Leaving that market was, Koeze says, “a huge risk”—two thirds of the company’s total sales came from peanut butter. But his strategy, “to get a higher-quality handmade product into the hands of people who appreciate it,” worked. While sales did fall by two thirds, the company kept its profits constant by working to increase from its chocolate and nut mail-order catalogue.

But making a product the old-fashioned way comes with its own modern problems. First, there’s the issue of finding the 1940s-era machinery that Koeze uses to roast, grind, and blanch its 300-pound batches of peanuts. “It’s virtually impossible to find new equipment in the right size,” says Koeze. “As food products became industrialized, the equipment went from being able to make small batches to making huge quantities.” He likens the search for vintage machinery—at auctions, over the Internet, through a scattering of dealers—to the hunt for classic car parts. The company spent two years seeking out and restoring the equipment to make its new, crunchy peanut butter, which is scheduled to debut in January. (The crunchy variety is made by dicing the nuts in one machine, and then blending the diced nuts in a controlled way into the peanut butter with a second special machine.)

Then there’s the problem of finding good peanuts. “There’s no consistent quality from a single farm unless you’re the luckiest farmer in the world,” Koeze says.

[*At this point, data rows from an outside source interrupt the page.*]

In2TaTi3 (P4/mmm), at p = 5 GPa by DFT (PBEsol) → N(E) within ~0.2 eV of EF 0.682 states/eV per atom
YSc4GaN6 (P-3m1) by DFT (r2SCAN) → volumetric mass density 5.024 g/cm³, mean nearest-neighbour distance 2.253 angstrom, a 3.215 angstrom, cell length c 15.60 angstrom, avg. NN distance at the Ga site (6 neighbors) 2.196 angstrom
I6Pb2Sn (R-3m) by rVV10 → single-crystal elastic constant C13 12.36 GPa, single-crystal elastic constant C33 23.96 GPa, single-crystal elastic constant C44 8.20 GPa, Poisson's ratio from the Hill-averaged bulk and shear moduli 0.309
Au2SnGeAs2 (P1) by MACE-MPA-0 (machine-learned potential) → Voigt–Reuss–Hill shear modulus 15.28 GPa, Young's modulus E in the Hill approximation 41.18 GPa, Poisson's ratio from the Hill-averaged bulk and shear moduli 0.347, speed of sound (longitudinal, polycrystalline) 2.821 km s⁻¹, transverse acoustic velocity vT in polycrystalline form 1.364 km s⁻¹, Debye temperature from elastic wave velocities 156.6 K
Cu2S3SeSiSr (P1), (001) biaxial strain, ε = -0.8% by DFT (r2SCAN) → ΔE vs. the undeformed cell 1.129 meV/atom, direction-averaged in-plane stress σip (positive for tension) -1.052 GPa
AsLa4PSb2 (P2/m) by DFT (r2SCAN) → E_form -1.66 eV per atom
AuIrS2 (R-3m) by PET-OMAD-S+D3(BJ) (machine-learned potential) → wavenumber of the lowest-lying optical phonon at the Brillouin zone centre (negative if imaginary) 87.84 1/cm
Pt2SSe5Zr (P3m1), uniaxial strain ε = +1.5% along [0001] by HSE06+D3(BJ) → atomic volume 20.5 Å³ per atom
Br6Na2PTl (R-3) by DFT (PBEsol) → single-crystal elastic constant C13 8.12 GPa, single-crystal elastic constant C33 16.62 GPa, single-crystal elastic constant C44 7.54 GPa, Poisson's ratio from the Hill-averaged bulk and shear moduli 0.271, speed of sound (longitudinal, polycrystalline) 2.445 km s⁻¹, transverse acoustic velocity vT in polycrystalline form 1.371 km s⁻¹
D019 InTi3 by DFT (r2SCAN) → wavenumber of the lowest-lying optical phonon at the Brillouin zone centre (negative if imaginary) 90.48 1/cm
TiIrCo2 (P4/mmm) by HSE12s → N(E) within ~0.2 eV of EF 0.497 states/eV per atom, average band velocity magnitude at EF 4.642 10⁵ m/s
LaSe6Y3 (Fdd2) by DFT (PBEsol) → mh* (harmonic average over directions) 0.531 mₑ, Voigt–Reuss–Hill shear modulus 23.62 GPa, Young's modulus E in the Hill approximation 59.27 GPa, largest normal-mode wavenumber at the simulation cell's Brillouin-zone center 225.1 1/cm, energy relative to the composition-weighted average of La2Se3 and Y2Se3 in their Fddd forms 17.34 meV/atom, Poisson's ratio from the Hill-averaged bulk and shear moduli 0.255
Pb2CdSSe2 (Imm2) by hybrid DFT (HSE06) (remark: doubtful) → mh* (harmonic average over directions) 0.298 mₑ
chalcopyrite silver aluminum disulfide, +2% [001] uniaxial strain, lateral dimensions fixed by DFT (r2SCAN) → theoretical VBM–CBM gap 2.44 eV; vs observed: unstrained AgAlS2 (I-42d): band gap 3.19 eV (single crystal, 300 K, thermoreflectance)
ordered Sn0.25Ge0.125Si0.625 (P3m1), (0001) biaxial strain, ε = -0.8% by hybrid DFT (HSE06) (remark: doubtful) → theoretical VBM–CBM gap 0.31 eV
LaCo2Al (R-3m) by mBEEF → atomic volume 19.4 Å³ per atom
Mo2TaZr (Fm-3m) by MACE-MPA-0 (machine-learned potential) → Voigt–Reuss–Hill shear modulus 35.45 GPa, Young's modulus E in the Hill approximation 100.8 GPa, single-crystal elastic constant C11 349.4 GPa, single-crystal elastic constant C12 145.7 GPa, single-crystal elastic constant C44 14.19 GPa, Poisson's ratio from the Hill-averaged bulk and shear moduli 0.421
As4O2S3Se (P1) by HISS (remark: doubtful: it includes the strain energy of another functional's geometry) → energy relative to the composition-weighted average of As2OS2 and As2OSe2 in their P1 forms 5.999 meV/atom
BrCaNSr (R-3m) by DD-PBE0 → theoretical lowest direct bandgap 3.721 eV
ordered Cd0.375Zn0.625S (P3m1) by DFT (r2SCAN) → mh* (harmonic average over directions) 0.621 mₑ
Ba3P2 (P-3m1) by DFT (PBEsol) → atomic volume 34.0 Å³ per atom
Ag7Sn (Fm-3m) by hybrid DFT (HSE06) → N(E) within ~0.2 eV of EF 0.254 states/eV per atom
Al2BRh6 (Fm-3m) by rev-vdW-DF2 → N(E) within ~0.2 eV of EF 0.734 states/eV per atom
CdI2O2Pb2 (C2/m) by evGW0@r²SCAN → theoretical lowest direct bandgap 3.285 eV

He adds that for Koeze’s new organic variety, Virginia peanuts weren’t even an option, since the company couldn’t find an organic grower.

Making artisanal food in a non-artisanal world is anything but a quaint endeavor—and that’s one reason, Koeze says, why so many specialty food makers “go astray,” leveraging specialty-store recognition into high-volume sales at large grocery chains.

He adds that around 2 percent of his company’s $10 million total annual sales comes from peanut butter. “I’m guessing this year we’ll make 100,000 jars,” Koeze says. “When people from Smuckers”—which churns out 250,000 jars of Jif every day—“read that, they’ll laugh.” But, he admits, back in the old days, when 100,000 jars of peanut butter were merely a couple days’ work for the Koeze Company, “we would have laughed, too.”